How will it all end or begin? The Red Thread is an exceptionally well-written novel whose descriptions and subplots concerning the land, religious beliefs, and relationships are so engagingly presented that the reader is sure to want to keep this passionate novel, which celebrates meaningful union rather than division. A beautiful story to relish on every page.”
Review of the Historical Novels Society (Viviane Crystal)

“Immaculately researched, Dawn has an encyclopedic recall of all the people, places and mores of the time with Singapore was a nascent colony on the edge of the world.”
Think

“It takes prodigious research and some imagination to bring old Singapore to life. Tae a walk through High Street/along the Singapore River/Chinatown, and meet the colourful characters who built Singapore. Thoroughly enjoyable historical romance.”
Lifestyle

“The main plot follows the cross-racial love story of two fictional characters, Zhen, initially a lowly Chinese coolie, and Charlotte, a white waif of the British Empire, who hails from Madagascar, via Scotland.

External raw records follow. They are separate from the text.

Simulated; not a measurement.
{"series": "on amorphous Ta₂O₅ with 4.7 OH per nm²: M(NMe₂)₄ binds at O–H and loses NMe₂ as HNMe₂", "what_changes": "the central atom M", "about": "These values are gathered from the members' own records, and the series may have further members that aren't given here. A pair of members is compared in the methods that have both. The methods disagree on it if two put it in opposite orders, each by more than any stated margin, and it's otherwise too close to tell if one is within that margin. Signs are counted likewise. A percentage is null where the mean size is within the margin. Agreement between methods doesn't show that they're right.", "quantities": [{"quantity": "the adsorption energy, in eV", "methods_and_checks": ["Plane-wave PAW DFT on slabs in the DFT code, with no zero-point terms. A learned potential proposed the structures, r²SCAN+rVV10 converged them, and any other method is a single point on those. This sort of step missed our check against measurements. Against 4 measured apparent activation energies, of silanes with silica's OH and of water with Al–CH₃, with zero-point terms added, r²SCAN+rVV10 was off by 0.27 eV on average (31% of their mean size), and too low in 2. On the same structures the error was 0.26 eV (30%) in HSE06-D3(BJ), 0.28 eV (33%) in rev-vdW-DF2, 0.48 eV (56%) in RPBE. Of 5 differences over 0.3 eV between those cases, r²SCAN+rVV10 had the right sign in 3, and was off by 0.45 eV (55%) on average. One reference was measured in supercritical CO₂, and one is our slope through two measured rates. No barrier of a metal precursor, or on a nitride, was checked. As a rough test of energies, one molecule's ligand exchanges in r²SCAN+rVV10 released this share of a whole cycle's measured heat, which includes the film's condensation: 72% for Al₂O₃. RPBE has no dispersion term, so can put a state that dispersion binds, as it does a large adsorbed molecule, far too high. The methods' agreement is therefore also counted without it."], "members": [{"member": "Ti", "r²SCAN+rVV10": -1.4, "HSE06-D3(BJ)": -1.51, "rev-vdW-DF2": -1.04, "RPBE": 1.47, "ωB97M-V": -1.45}, {"member": "Zr", "note": "Its own record lists a doubt.", "r²SCAN+rVV10": -1.66, "HSE06-D3(BJ)": -1.71, "rev-vdW-DF2": -1.41, "RPBE": 0.33, "ωB97M-V": -1.61}], "agreement": {"margin": 0.03, "all methods but RPBE": {"on_each_member's_sign": {"agree": 2, "disagree": 0}, "on_each_pair's_order": {"agree": 1, "disagree": 0}}, "all methods": {"on_each_member's_sign": {"agree": 0, "disagree": 2}, "on_each_pair's_order": {"agree": 1, "disagree": 0}}, "HSE06-D3(BJ) against r²SCAN+rVV10": {"on_each_member's_sign": {"agree": 2, "disagree": 0}, "on_each_pair's_order": {"agree": 1, "disagree": 0}, "mean_difference": -0.08, "mean_absolute_difference_as_percent_of_the_mean_size": 5.2, "mean_absolute_difference_in_changes_between_members_as_percent_of_their_mean_size": 23.1}, "rev-vdW-DF2 against r²SCAN+rVV10": {"on_each_member's_sign": {"agree": 2, "disagree": 0}, "on_each_pair's_order": {"agree": 1, "disagree": 0}, "mean_difference": 0.305, "mean_absolute_difference_as_percent_of_the_mean_size": 19.9, "mean_absolute_difference_in_changes_between_members_as_percent_of_their_mean_size": 42.3}, "ωB97M-V against r²SCAN+rVV10": {"on_each_member's_sign": {"agree": 2, "disagree": 0}, "on_each_pair's_order": {"agree": 1, "disagree": 0}, "mean_difference": 0.0, "mean_absolute_difference_as_percent_of_the_mean_size": 3.3, "mean_absolute_difference_in_changes_between_members_as_percent_of_their_mean_size": 38.5}, "RPBE against r²SCAN+rVV10": {"on_each_member's_sign": {"agree": 0, "disagree": 2}, "on_each_pair's_order": {"agree": 1, "disagree": 0}, "mean_difference": 2.43, "mean_absolute_difference_as_percent_of_the_mean_size": 158.8, "mean_absolute_difference_in_changes_between_members_as_percent_of_their_mean_size": 338.5}}}, {"quantity": "the reaction energy, in eV", "methods_and_checks": ["Plane-wave PAW DFT on slabs in the DFT code, with no zero-point terms. A learned potential proposed the structures, r²SCAN+rVV10 converged them, and any other method is a single point on those. This sort of step missed our check against measurements. Against 4 measured apparent activation energies, of silanes with silica's OH and of water with Al–CH₃, with zero-point terms added, r²SCAN+rVV10 was off by 0.27 eV on average (31% of their mean size), and too low in 2. On the same structures the error was 0.26 eV (30%) in HSE06-D3(BJ), 0.28 eV (33%) in rev-vdW-DF2, 0.48 eV (56%) in RPBE. Of 5 differences over 0.3 eV between those cases, r²SCAN+rVV10 had the right sign in 3, and was off by 0.45 eV (55%) on average. One reference was measured in supercritical CO₂, and one is our slope through two measured rates. No barrier of a metal precursor, or on a nitride, was checked. As a rough test of energies, one molecule's ligand exchanges in r²SCAN+rVV10 released this share of a whole cycle's measured heat, which includes the film's condensation: 72% for Al₂O₃. RPBE has no dispersion term, so can put a state that dispersion binds, as it does a large adsorbed molecule, far too high. The methods' agreement is therefore also counted without it."], "members": [{"member": "Ti", "r²SCAN+rVV10": -1.94, "HSE06-D3(BJ)": -1.93, "rev-vdW-DF2": -1.62, "RPBE": -0.08, "ωB97M-V": -1.9}, {"member": "Zr", "note": "Its own record lists a doubt.", "r²SCAN+rVV10": -1.78, "HSE06-D3(BJ)": -1.88, "rev-vdW-DF2": -1.56, "RPBE": -0.58, "ωB97M-V": -1.74}], "agreement": {"margin": 0.03, "all methods but RPBE": {"on_each_member's_sign": {"agree": 2, "disagree": 0}, "on_each_pair's_order": {"agree": 1, "disagree": 0}}, "all methods": {"on_each_member's_sign": {"agree": 2, "disagree": 0}, "on_each_pair's_order": {"agree": 0, "disagree": 1}}, "HSE06-D3(BJ) against r²SCAN+rVV10": {"on_each_member's_sign": {"agree": 2, "disagree": 0}, "on_each_pair's_order": {"agree": 1, "disagree": 0}, "mean_difference": -0.045, "mean_absolute_difference_as_percent_of_the_mean_size": 3.0, "mean_absolute_difference_in_changes_between_members_as_percent_of_their_mean_size": 68.7}, "rev-vdW-DF2 against r²SCAN+rVV10": {"on_each_member's_sign": {"agree": 2, "disagree": 0}, "on_each_pair's_order": {"agree": 1, "disagree": 0}, "mean_difference": 0.27, "mean_absolute_difference_as_percent_of_the_mean_size": 14.5, "mean_absolute_difference_in_changes_between_members_as_percent_of_their_mean_size": 62.5}, "ωB97M-V against r²SCAN+rVV10": {"on_each_member's_sign": {"agree": 2, "disagree": 0}, "on_each_pair's_order": {"agree": 1, "disagree": 0}, "mean_difference": 0.04, "mean_absolute_difference_as_percent_of_the_mean_size": 2.2, "mean_absolute_difference_in_changes_between_members_as_percent_of_their_mean_size": 0.0}, "RPBE against r²SCAN+rVV10": {"on_each_member's_sign": {"agree": 2, "disagree": 0}, "on_each_pair's_order": {"agree": 0, "disagree": 1}, "mean_difference": 1.53, "mean_absolute_difference_as_percent_of_the_mean_size": 82.3, "mean_absolute_difference_in_changes_between_members_as_percent_of_their_mean_size": 412.5}}}]}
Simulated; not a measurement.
{"material": "amorphous Ga₀.₈Zr₀.₂O₀.₉₇N₀.₄₂ on 4H-SiC", "family": "amorphous insulators on GaN and silicon carbide", "design": {"channel": "4H-SiC", "host": "Ga", "guest": "Zr", "share": 0.2, "nitrogen": 0.3}, "what": "one periodic stack of amorphous Ga₀.₈Zr₀.₂O₀.₉₇N₀.₄₂ and 4H-SiC(0001), with two interfaces", "formula": "Ga40Zr10C120H24N24O56Si120", "method": "Quenched from the melt with the learned potential PET-MAD, and partly relaxed in r²SCAN with the channel's inner planes held. The barriers use this stack's line-up, HSE06 edges for the channel, and dielectric-dependent PBE0 edges for the vibrating glass. The channel is two mirrored halves, whose backs are capped with hydrogen and face each other across a gap.", "check_against_measurements": {"summary": "Barriers for holes were compared with 18 photoemission values from three groups, mostly of simple oxides on GaN. A change of insulator within one group's values was 0.63 eV off, against 1.03 eV for predicting no change, but among the metal oxides alone it was hardly better than predicting no change. Barriers for electrons failed the same check (1.6 eV off, no better than no change), and oxynitrides, the interface's own dipole and the other properties are unchecked.", "properties": {"barrier for holes": {"bar": "missed, with an error in a change of 0.63 eV, where 0.5 was allowed and predicting no change gives 1.03", "least_change_taken_as_resolved": "0.65 eV"}}, "failed": {"barrier for electrons": "an error in a change of 1.63 eV, against a bar of 0.50 and 1.60 for predicting no change"}}, "known_limit": "Against 12 measured cases on GaN and SiC, ten of this method's conduction edges were within about 0.8 eV, as often high as low. MgO's was about 3 eV too low, and that of an oxide of Al and Ti 1.5 eV too high. So a change in the barrier for electrons between insulators was no better than predicting none.", "caveats": ["By our own rule, a cell is partly crystallised if its cations' strongest Bragg peak is over half a perfect crystal's. Glassy ones have 0.15 to 0.4 of it, and some lie between.", "The hybrid's gaps of these glasses can miss those of real 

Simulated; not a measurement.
{"material": "amorphous Al₅₅Si₄₅ oxynitride with 29% N", "nominal_atomic_percent": {"Al": 21.94, "N": 17.43, "O": 42.67, "Si": 17.95}, "how_its_cells_were_made": "The learned potential PET-MAD-S 1.6 cooled 6 melts of about 99 atoms (starting temperature 3600 to 4200 K) at 80 to 92 K/ps, with its pressure corrected to DFT's, to 45% of their starting temperature, and then to 300 K in a few ps. VASP, in r²SCAN+rVV10 without spin, then relaxed each glass's atoms and volume at 0 K. Springs kept the hot anions from pairing. So fast a quench leaves more disorder than a real glass has, and the composition may really crystallise or unmix.", "cell": "Number 6 of 6. One cell's values scatter about the glass's.", "atoms_in_the_cell": {"Al": 22, "N": 18, "O": 42, "Si": 18}, "structure": {"method": "A learned potential's quench, last relaxed in r²SCAN+rVV10 by our DFT code.", "cubic_cell_side_angstrom": 10.535, "positions_angstrom": {"Al": [[6.3, 3.21, 10.04], [7.64, 5.12, 3.27], [5.82, 0.86, 5.84], [6.78, 9.16, 9.64], [8.16, 1.83, 4.45], [0.8, 6.71, 5.21], [2.6, 9.51, 1.64], [2.48, 1.9, 1.72], [2.69, 6.78, 10.02], [0.24, 0.48, 5.07], [7.57, 6.59, 6.39], [8.49, 7.26, 10.22], [2.11, 4.59, 1.25], [2.98, 7.29, 7.51], [10.25, 3.5, 3.12], [8.66, 1.82, 7.25], [8.9, 4.23, 0.59], [8.2, 1.46, 1.65], [3.25, 1.61, 5.65], [5.21, 1.62, 2.87], [2.08, 9.19, 9.22], [3.01, 6.47, 3.09]], "N": [[1.96, 0.33, 5.54], [10.23, 7.22, 3.82], [0.08, 3.87, 4.88], [5.52, 4.84, 10.38], [1.64, 3.38, 2.77], [7.06, 2.1, 6.19], [3.94, 0.66, 1.75], [6.98, 0.93, 3.03], [9.4, 1.3, 5.7], [2.84, 3.38, 5.61], [2.08, 5.12, 10.05], [9.61, 3.63, 7.85], [6.82, 6.09, 8.01], [8.14, 4.79, 6.38], [8.59, 8.96, 9.5], [9.35, 0.22, 0.95], [3.16, 9.21, 7.58], [9.37, 1.23, 8.86]], "O": [[3.68, 3.7, 8.2], [1.72, 7.49, 8.72], [10.42, 10.3, 3.58], [7.65, 2.92, 0.72], [1.47, 0.45, 1.67], [10.26, 3.29, 0.07], [2.02, 5.66, 4.35], [3.05, 8.36, 2.92], [9.43, 6.99, 1.13], [4.47, 6.78, 4.07], [6.63, 10.0, 5.24], [2.82, 8.46, 0.22], [8.63, 7.95, 6.0], [1.82, 7.98, 5.87], [5.36, 4.28, 6.12], [6.61, 7.42, 10.24], [5.6, 9.05, 3.03], [6.01, 10.08, 0.37], [4.41, 0.96, 6.99], [8.16, 8.91, 3.41], [1.44, 6.29, 1.94], [2.77, 2.95, 0.37], [7.15, 3.4, 8.56], [3.7, 5.36, 1.87], [5.86, 9.69, 8.22], [1.41, 2.62, 8.74], [3.35, 5.86, 6.69], [4.06, 9.22, 5.17], [8.58, 5.4, 9.77], [3.68, 0.06, 9.57], [7.31, 3.65, 4.23], [5.29, 1.87, 10.07], [0.68, 8.75, 1.74], [9.22, 2.14, 2.96], [0.66, 10.01, 9.61], [4.67, 1.47, 4.55], [6.39, 5.54, 2.21], [0.1, 5.87, 6.56], [5.09, 3.21, 2.14], [9.14, 4.67, 2.32], [7.62, 6.48, 4.41], [4.26, 6.88, 9.03]], "Si": [[4.44, 8.35, 3.86], [2.63, 9.4, 5.95], [4.38, 10.26, 8.1], [5.76, 6.25, 9.38], [0.1, 7.25, 2.16], [2.53, 3.65, 9.38], [1.75, 4.01, 4.48], [8.72, 7.75, 4.39], [0.0, 10.26, 2.0], [9.6, 10.31, 9.78], [4.78, 0.55, 0.24], [8.01, 4.72, 8.23], [6.84, 3.72, 5.83], [10.35, 2.63, 9.09], [3.81, 4.34, 6.68], [6.87, 9.86, 3.65], [9.92, 4.45, 6.35], [5.21, 4.72, 1.52]]}}, "density": {"method": "The volume that VASP's r²SCAN+rVV10 gave after the learned potential's quench.", "known_error": "It was 4% from the measured density (root mean square) in 45 oxide glasses and dense films.", "g_per_cm3": 2.87}, "thermal_conductivity": {"method": "Calculated by the harmonic theory of Allen and Feldman, in r²SCAN+rVV10 without spin, by our plane-wave PAW DFT code. That relaxed the cell's atoms again at its volume, to 0.003 eV/Å, and found its force constants by perturbation theory, at 500 eV and Γ. They were interpolated to 4×4×4 wavevectors, with the long-ranged forces of the Born charges. A mode's diffusivity sums its couplings to the others by the heat flux, and we gave that sum's delta function a Gaussian's standard deviation of 1.6 meV, which is four spacings of the lower half of the modes. The modes have Bose–Einstein statistics, and the structure is frozen at every temperature. Anharmonicity, the long free paths of sound waves, any electrons' heat and a film's interfaces are left out.", "known_error": "It usually reads low, and it failed its check on films. For about 55 bulk oxide glasses at room temperature, it gave a median 0.8 of the measured value, and 0.65 to 1.1 for eight in ten. About a quarter of those were measured as diffusivities, which we multiplied by our own heat capacities. For 19 oxide and nitride films the median was 0.8 too, but that range was 0.5 to 1.6, and it predicted the changes between one laboratory's films no better than assuming none. In–Zn and In–Ga–Zn oxides read 0.45 to 0.75, and no oxide of Hf or Zr could be checked. Other temperatures are nearly unchecked, and the cold values can be much lower still, as Si₃N₄'s was at 100 K.", "cautions": ["Some of these results are doubtful; see the notes after them."], "at_300_k_w_per_m_k": 1.2, "along_x_y_and_z_at_300_k_w_per_m_k": [1.19, 1.2, 1.22], "by_temperature_w_per_m_k": {"100 K": 0.492, "150 K": 0.754, "200 K": 0.95, "250 K": 1.1, "300 K": 1.2, "400 K": 1.35, "500 K": 1.44, "600 K": 1.49}, "notes_on_the_results": {"cautions": ["In this cell, halving or doubling the Gaussian changes the value at 100 K by 11%."]}}, "dielectric_response": {"method": "Perturbation theory in r²SCAN+rVV10 by our DFT code, on a shifted 2×2×2 mesh, with the ions' part from the harmonic modes at Γ. One soft mode can dominate that part in a cell.", "known_error": "These weren't themselves checked against measurements. In 356 oxide cells both constants were a median 2% above those of a method in VASP, whose static constant erred by about 25% against measured oxides. That one was 1.6 to 1.8 times too high for five of nine films with much La or Zr, and only 0.4 to 0.6 of the four highest measured constants, those of Nb₂O₅, SrTa₂O₆, LaLuO₃ and a bismuth borate.", "electronic_dielectric_constant": 3.02, "static_dielectric_constant": 7.35, "mean_born_charges_e": {"Al": 2.71, "N": -2.15, "O": -1.85, "Si": 3.17}}, "run_times": ["r²SCAN+rVV10 relaxation, perturbation theory with a field and Allen–Feldman sums in our DFT code (100 atoms): 350 s on 16 vCPUs (AMD EPYC)."]}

The story of Zhen and Charlotte is interwoven with an account of the real-life cross-racial relationship between George Coleman, the Irish architect who built early Singapore practically from scratch, and his Armenian-Dutch-Javanese mistress, Takouhi.

The novel feels immaculately researched, and Dawn seems to have an encyclopedic knowledge of topics as diverse as Chinese secret societies, sexual customs amongst the officers of colonial power and might, tiger attacks, what the fashionable girl was wearing in the 1830s, and how the not-so fashionable girl avoided pregnancy.

So it will be no surprise to learn that she turned to fiction partly because she was determined to share her love of Singapore’s history with the widest possible audience.”